Board to board communication with interrupted connection

I'm looking to establish a data connection between two Arduino compatible boards (flexible on specific make/model), where I expect the wires carrying the data connection to be physically disconnected and reconnected regularly as part of the use case. The data is extremely light weight, just a simple two way binary status message at around 5Hz.

I'm thinking a simple UART connection may work fine, but I'm not certain what behavior to expect when the TX/RX lines are plugged in mid-packet. Seems like a recipe for garbled data.

I've also considered just doing a direct connection between GPIO pins set to PULLUP, I could get by with only being able to pull a pin low to communicate status, but not being able to tell the difference between "true" and "disconnected" isn't ideal.

My physical wiring is long enough that I'm wary of I2C capacitance issues.

Any other protocols I should look in to?

Thanks in advance!

I am. This is an absolute disaster in the making. Never connect or disconnect circuit components while power is applied.

It takes a great deal of engineering and technical expertise to design specific circuits that allow you to plug/unplug while power is applied (e.g. thumb drives).

Instead, use optocouplers to completely isolate connections that may be turned on and off.

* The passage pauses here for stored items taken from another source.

DFT results

Within r2SCAN+rVV10, the reaction Si-CH3 + HF → Si-F + CH4 of one molecule with one Si-CH3 bond in amorphous SiCN:H with a hydrogen content of 39 at.% (simulation cell Si36N22C28H54) (molecule alongside one representative 1.86 Å linkage but not yet reacted, for attack on Si (linked to 3 N, 1 C) with C leaving (linked to 3 H, 1 Si, at 109°/112°/113° to the bond)) (remark: the glass is a bond-switching model) is found to have a Si–C distance (attacked atom to leaving atom) of 1.86 Å, an internuclear distance r between the attacked silicon and the fluorine of the attacking molecule of 3.61 Å, a distance of the transferred hydrogen atom from the molecule's fluorine atom of 0.99 Å and an internuclear distance r from the migrating H to the leaving-group C of 3.62 Å.
Within DFT (PBEsol), Y on Ru's site in hcp Ru (P63/mmc) (remark: this method missed its lab check) is found to have a hydrostatic strain-induced shift in formation energy at ΔV/V = -1.5% of 297 meV, a hydrostatic strain-induced shift in formation energy at ΔV/V = +1.5% of -297 meV, a change in defect formation energy at -2% biaxial strain in the (001) plane of 451 meV, a change in defect formation energy at +2% biaxial strain in the (001) plane of -459 meV, a strain-induced shift in formation energy, uniaxial stress along [100], ε = -1% of 80 meV and a strain-induced shift in formation energy, uniaxial stress along [100], ε = +1% of -86 meV.
gaseous Mo(NtBu)(OH) (name: (tert-butylimido)(hydroxo)molybdenum) was studied in binary-encounter-Bethe (BEB) theory on Hartree-Fock orbitals with an ωB97M-V threshold (remark: not checked against measurements; Hartree-Fock's electronic state may differ from DFT's), where its ⟨σ_ion v⟩ for Maxwellian electrons at kT_e = 2 eV equals 6.6e-16 m³/s, its ⟨σ_ion v⟩ for Maxwellian electrons at kT_e = 3 eV equals 4.3e-15 m³/s, its ⟨σ_ion v⟩ for Maxwellian electrons at kT_e = 5 eV equals 2.5e-14 m³/s and its ⟨σ_ion v⟩ for Maxwellian electrons at kT_e = 10 eV equals 1.3e-13 m³/s.
monoclinic Sr4Hf3O10 (P21/c) was studied in HSE06 on r2SCAN+rVV10 geometries (remark: the Ruddlesden-Popper cell can't hold tilts that may lower it), where its theoretical electronic band gap equals 5.8 eV.
Within transition-state theory on r2SCAN+rVV10, the reaction [C2F3O2]* + MoCl5 → Cl* + [C2F3O2]MoCl4* at a full inhibitor layer of CF3COOH (bound by CF3COOH + OH* → C2O2F3* + H2O; 3.6 per nm²), less one molecule per cell, on amorphous Al2O3 surface with an OH density of 7.2 nm⁻² (A = 1.11 nm², P = 10 Pa) (remark: not checked against measurements; from a constrained structure, not a true saddle; one patch of a glass that a learned potential made; the slab has a lower form; the top lies beyond the product, and no barrier on the way was located; with estimated vibrations) is found to have a log10 of the prefactor of the reaction from the adsorbed state in s⁻¹ at 400 °C of 13.2.
The reaction ZnCl2* + N2H4(g) → ZnCl2(N2H4)* at a top Zn atom (originally bonded to 3 O) on bare (10-10) surface of wurtzite ZnO (in-plane supercell area: 1.34 nm2) was studied in ωB97M-V//r2SCAN+rVV10 (remark: not checked against measurements; a state may be metastable), where its ΔE_rxn for the ligand-uptake step equals -1.75 eV.
Within r2SCAN on HSE06 geometries, the V_Hf–V_O center in o-hafnium oxide (Pca21) (charge -1, spin 1/2, on the O site with 3 Hf at a mean 2.10 Å, about C1 symmetry, nucleus: O with 3 Hf at 2.09 to 2.10 Å, 2.71 Å from the atom with the most spin) (remark: this charge is never the stable one; the electron may be partly the host's own) is found to have a ¹⁷O quadrupolar coupling constant C_Q of 1.33 MHz and a Voronoi spin population of the atom of 0.024 electrons.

Take a look at the Serial Input Basics tutorial to learn how to properly deal with potentially interrupted serial communications.

Great point, thanks for the insight. I'll definitely implement some isolation to keep electrical issues at bay.

You will need to devise a serial protocol that allows you to detect whether you have a complete message or not. For example, you might have:
Start marker > message > end marker
Only if you receive all 3 do you consider the message to be complete and use it, otherwise you discard the message. The tutorial @jremington linked to should tell you more.